## Task details
Answer these from the excerpted text on the seed business.
1. From where did Rebecca launch the online packet seed business?
2. Which two areas of work did Robert Knight take on for the venture?
3. What percentage of sales are now for flower seeds?

In partnership with her husband and brother, Rebecca leapt to it and launched an online packet seed business from her dining table.
“We started selling just a few basic winter crop varieties in 2020,” she says. “Beetroot, cauliflower, broccoli, beans and that was about it. We were also selling seedlings at a roadside stall.”
Soon a business called Veggie Garden Seeds was born. It was Rebecca’s baby, so she led the charge with a strong focus on sourcing seeds from around the country and internationally. Her photographer brother, Samuel Shelley, developed a website and shot plants. Rebecca’s husband Robert Knight, who works in nature tourism, took on the accounting and online marketing for the fledgling venture.
So far, so good. Then Rebecca introduced specialty flower seeds. And orders proliferated. Today, 90 per cent of sales of what is now called Veggie & Flower Garden Seeds are for flower seeds. And 90 per cent of Rebecca’s customers are women. Customer data — not to mention Instagram — shows a swathe of women from rural and regional areas, with plenty of room to create their own cut-flower beds. Some of them sell the pickings.

## Given data
Within GGA-PBEsol, the (001) surface of NbVB (I4/mmm) (13.0 Å film) is found to have a density of electronic states g(E) within roughly 0.2 eV on either side of the Fermi level of 0.768 states/eV per atom. Within SOGGA, the (101) surface of CsCuF3 (P4/mbm) (11.7 Å film) is found to have a density of electronic states g(E) within roughly 0.2 eV on either side of the Fermi level of 0.270 states/eV per atom, a degree of spin polarisation around E$_F$ of 1.72 % and a largest single-site spin moment (m$_{max}$) of 0.458 μB. The (10-10) surface of Rh5Co (P-3m1) (4.6 Å film) was studied in HSE, where its density of electronic states g(E) within roughly 0.2 eV on either side of the Fermi level equals 0.487 states/eV per atom, its degree of spin polarisation around E$_F$ equals -46.88 % and its largest single-site spin moment (m$_{max}$) equals 2.377 μB. A freestanding sheet of Sn1 Te2 (R$\bar{3}$m) (1 layer) was studied in LDA, where its density of electronic states g(E) within roughly 0.2 eV on either side of the Fermi level equals 0.587 states/eV per atom. Al1 Mg1 Pd1 Pt1(110) (F$\bar{4}$3m) (8.7 Å film) was studied in optB88-vdW, where its density of electronic states g(E) within roughly 0.2 eV on either side of the Fermi level equals 0.358 states/eV per atom. Within GGA-PBEsol, Rh5 Sn1(010) (Cmmm) (11.6 Å film) is found to have a density of electronic states g(E) within roughly 0.2 eV on either side of the Fermi level of 1.303 states/eV per atom. Ir2 Mg2 Si1(100) (P4/mbm) (9.1 Å film) was studied in HSE (remark: doubtful), where its density of electronic states g(E) within roughly 0.2 eV on either side of the Fermi level equals 0.379 states/eV per atom. The (010) surface of TiNb2Mo3 (Amm2) (6.8 Å film) was studied in r²SCAN, where its density of electronic states g(E) within roughly 0.2 eV on either side of the Fermi level equals 1.223 states/eV per atom. Within r²SCAN, the (100) surface of YZrBi (P4/nmm) (8.6 Å film) is found to have a density of electronic states g(E) within roughly 0.2 eV on either side of the Fermi level of 0.938 states/eV per atom. S3 Se1 Sn1 Ti1 (Cm) was studied in rVV10, where its density of electronic states g(E) within roughly 0.2 eV on either side of the Fermi level equals 0.337 states/eV per atom. Within r²SCAN, Co1 Cu1 In1 Sc1(110) (F$\bar{4}$3m) (6.6 Å film) is found to have a density of electronic states g(E) within roughly 0.2 eV on either side of the Fermi level of 0.425 states/eV per atom, a degree of spin polarisation around E$_F$ of -5.82 % and a largest single-site spin moment (m$_{max}$) of 1.491 μB. Within GGA-PBEsol, the (101) surface of Ta4MnSi (P4/mcc) (5.8 Å film) is found to have a density of electronic states g(E) within roughly 0.2 eV on either side of the Fermi level of 1.082 states/eV per atom. Within r2SCAN+SOC, the (100) surface of Y3CTe (Cmcm) (7.6 Å film) (remark: doubtful: the average over energy may be far from the value at the Fermi level itself, and can even change the other way) is found to have a density of electronic states g(E) within roughly 0.2 eV on either side of the Fermi level of 0.492 states/eV per atom. Au4 Rh1 Y5 (P4/mmm) was studied in r2SCAN+D3(BJ)+SOC, where its density of electronic states g(E) within roughly 0.2 eV on either side of the Fermi level equals 0.551 states/eV per atom. As2 Ni8 Sn1(001) (P$\bar{1}$) (12.0 Å film) was studied in HSE, where its density of electronic states g(E) within roughly 0.2 eV on either side of the Fermi level equals 0.442 states/eV per atom. Ga4N3P (R3m) was studied in BEEF-vdW, where its density of electronic states g(E) within roughly 0.2 eV on either side of the Fermi level equals 0.056 states/eV per atom.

## Exercise result
1. Her dining table.
2. Accounting and online marketing.
3. 90 per cent.